Federal Aviation Administration
Office of the Chief Counsel
Attention Rules Docket (ACG-200), Docket no. 30109
800 Independence Avenue, SW
Washington, DC 20591
Re: Draft Aviation Noise Abatement Policy
The Sierra Club, on behalf of our 650,000 members, welcomes this comment opportunity on FAA’s proposed Draft Noise Abatement Policy. We are particularly interested in Goal 5 and Element 6 as to locations in national parks and other Federally managed, protected areas having unique noise sensitivities.
The focus of many of our comments is on units managed by the National Park Service. However, the following statement, and some of our comments, apply also to the broader range of "preserves", i.e., those Federally managed, protected areas thus bearing unique noise sensitivities. Please note, however, that the Statement which follows our Background Principles below is concerned specifically with scenic air tours.
I. The sounds and silences of nature are among the intrinsic elements which combine to form the natural environment. Natural sounds amidst intervals of stillness are inherent components of the "scenery and the natural and historic objects and the wildlife" within National Monuments and units of the National Park System and National Wilderness Preservation System (all hereinafter called preserves).
II. Natural quiet is the extended opportunity to experience only natural sounds amid periods of deepest silence. The quiet to be preserved or restored is as defined by the National Park Service as "the quiet at the lower end of the ambient sound level range that occurs regularly between wind gusts, animal sounds, etc., not just the average sound level." As the Park Service explains, "Lulls in the wind or interludes between animal sounds create intervals where the quiet of a sylvan setting is quite striking. In considering natural quiet as a resource, the ability to hear clearly the delicate and quieter intermittent sounds of nature, the ability to experience interludes of extreme quiet for their own sake, and the opportunity to do so for extended periods of time (are) what natural quiet is all about.

WORK ORDER 1:
Decide whether each statement agrees with the Sierra Club comment letter, answering yes or no and quoting the deciding words. (a) The Sierra Club says it writes on behalf of 650,000 members. (b) The Statement that follows the Background Principles deals with all kinds of aircraft noise. (c) The Sierra Club is particularly interested in Goal 5 and Element 6.
WORK ORDER 2:
In the Sierra Club comment letter, what collective name is given to National Monuments and units of the National Park System and National Wilderness Preservation System?

EXCERPTED RECORDS:
With Tersoff (force field), we obtain for orthorhombic tridymite (silica) (C222$_{1}$, #20) a volume of 15.7 Å³/atom. In experiments on it, the volume is 15.08 Å³/atom (diffraction).
With DFT (PBE), we obtain for the (110) tetragonal RuNiAl$_{2}$ surface (P4/mmm, #123) (8.4 Å thin film) (remark: doubtful: it includes the strain energy of another functional's geometry) a surface energy of 1.90 J/m2.
With DFT (PBE), we obtain for monoclinic FePdSn$_{2}$Pb$_{2}$ (C2, #5) a density of states within about 0.4 eV of the Fermi level of 0.683 states/eV per atom, a spin polarisation near the Fermi level of -33.46 % and a largest spin moment on one atom of 2.177 μB.
Calculations on W substituting for Ti (6-fold site) in TaTi2C2Si (P-6m2) (25% W) with DFT (PBE) yield a density of states within about 0.4 eV of the Fermi level of 0.401 states/eV per atom.
Calculations on the (10$\bar{1}$0) trigonal potassium aluminum molybdate surface (P$\bar{3}$m1, #164) (9.7 Å thin film) with HSE06@PBE yield a calculated band gap of 2.10 eV.
With PBE+D3, we obtain for the (110) surface of zinc-blende AlAs (F-43m) (6.0 Å film) an electron affinity of 4.98 eV. In experiments on AlAs (F-43m), the electron affinity is 3.5 eV (300 K).
With r2SCAN meta-GGA, we obtain for the (100) orthorhombic TaMo surface (Cmmm, #65) (6.5 Å thin film) a density of states at the Fermi level of 1.475 states/eV per atom.
With DFT (PBE), we obtain for the neutral point defect $\mathrm{V_{Cd}}$ (next to 2 Se and 2 Te) in orthorhombic ordered CdS$_{0.125}$Se$_{0.125}$Te$_{0.75}$ (Pmm2, #25) (32-atom cell, chemical potentials of the pure elements) (remark: doubtful) a formation energy of 2.67 eV.
With PET-OMAD-S+D3(BJ) (machine-learned potential), we obtain for monoclinic SiSSe (Pc, #7) a formation energy of -0.56 eV/atom.
Calculations on a sheet of 4H-CdI2 (P63mc) (3 layers) with PBEsol+D3(BJ) yield an electron affinity of 4.06 eV.
With r2SCAN meta-GGA, we obtain for the (11$\bar{2}$0) trigonal ordered Si$_{0.5}$Ge$_{0.25}$Sn$_{0.25}$ surface (P3m1, #156) (6.2 Å layer with hydrogen surface passivation) an electron affinity of 3.16 eV.
Calculations on a sheet of monoclinic Sb$_{4}$As$_{3}$Br$_{3}$ (C2/m, #12) (2-layer stack) with PBE+D3(BJ) yield a mean distance to the nearest neighbour of 2.806 Å, a height between the outermost atoms of 16.59 Å and a mean spacing of the layers of 9.456 Å.
Calculations on rhombohedral ordered Cd$_{0.5}$Zn$_{0.5}$Sn$_{0.5}$Ge$_{0.5}$O$_{3}$ (R3, #146) with MACE-MPA-0 (machine-learned potential) yield an energy of mixing from CdZnSn2O6 and CdZnGe2O6 in the R3 structure of 14.69 meV/atom.
With AM05, we obtain for the (101) surface of KInTe2 (I4/mcm) (11.3 Å film) an ionization energy of 4.61 eV.
Calculations on willemite-II Si3N4 (I-43d) with MS2 yield a calculated widest gap near the Fermi level of 4.444 eV and a calculated gap between filled and empty levels of 4.444 eV. When Si3N4 (amorphous) is measured, the band gap is 5.0 eV (approximate value).
With DFT (PBEsol), we obtain for monoclinic ordered Mg$_{0.2}$Zn$_{0.4}$Cd$_{0.4}$O (Cm, #8) a volume of 13.3 Å³/atom.
With vdW-DF-C09, we obtain for the (001) B1 lead sulfide surface (11.8 Å thin film) an ionization energy of 4.58 eV. Experiment gives PbS (Fm-3m) an ionisation energy of 5 eV (photoemission threshold).
Calculations on Au substituting for Mg in eta-MgZn2 (P63/mmc) (1 in 12) with DFT (PBE) (remark: doubtful: it includes the strain energy of another functional's geometry) yield a substitution energy of -0.21 eV.
With DFT (PBEsol), we obtain for the (11$\bar{2}$0) hexagonal barium disilicide surface (P6/mmm, #191) (6.2 Å thin film) a work function of 3.28 eV.
With DFT (PBE), we obtain for monoclinic ordered W$_{0.125}$Mo$_{0.875}$N (P2/m, #10) a density of states within about 0.4 eV of the Fermi level of 0.410 states/eV per atom.
Calculations on HgTe (F-43m) with PET-MAD-S 1.6 (machine-learned potential) yield a longitudinal speed of sound in a polycrystal of 2.548 km/s, a transverse speed of sound in a polycrystal of 1.075 km/s and an elastic Debye temperature of 110.0 K. Experimentally, it has a longitudinal speed of sound of 2.76 km/s (298 K) and a Debye temperature of 142 K (sphalerite, 0 K).
With DFT (PBEsol), we obtain for Zn substituting for Ga in InGaAl2N4 (P3m1) (1 in 4) a lattice constant a of 3.219 Å, a lattice constant c of 10.61 Å, a mean distance from the doped site to its 4 nearest neighbours of 2.021 Å and a change in volume per atom of 0.186 %.
Calculations on the (100) surface of rutile VO2 (P42/mnm) (6.8 Å film) with DFT (PBEsol) yield a surface energy of 0.78 J/m2.
Calculations on rhombohedral Zn$_{7}$S$_{4}$Se$_{2}$Te (R3m, #160) with r2SCAN meta-GGA yield a lattice constant a of 3.942 Å and a lattice constant c of 67.64 Å.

YOUR RESPONSE 1:
(a) Yes: "on behalf of our 650,000 members"
(b) No: "is concerned specifically with scenic air tours"
(c) Yes: "We are particularly interested in Goal 5 and Element 6"

YOUR RESPONSE 2:
They are called "preserves."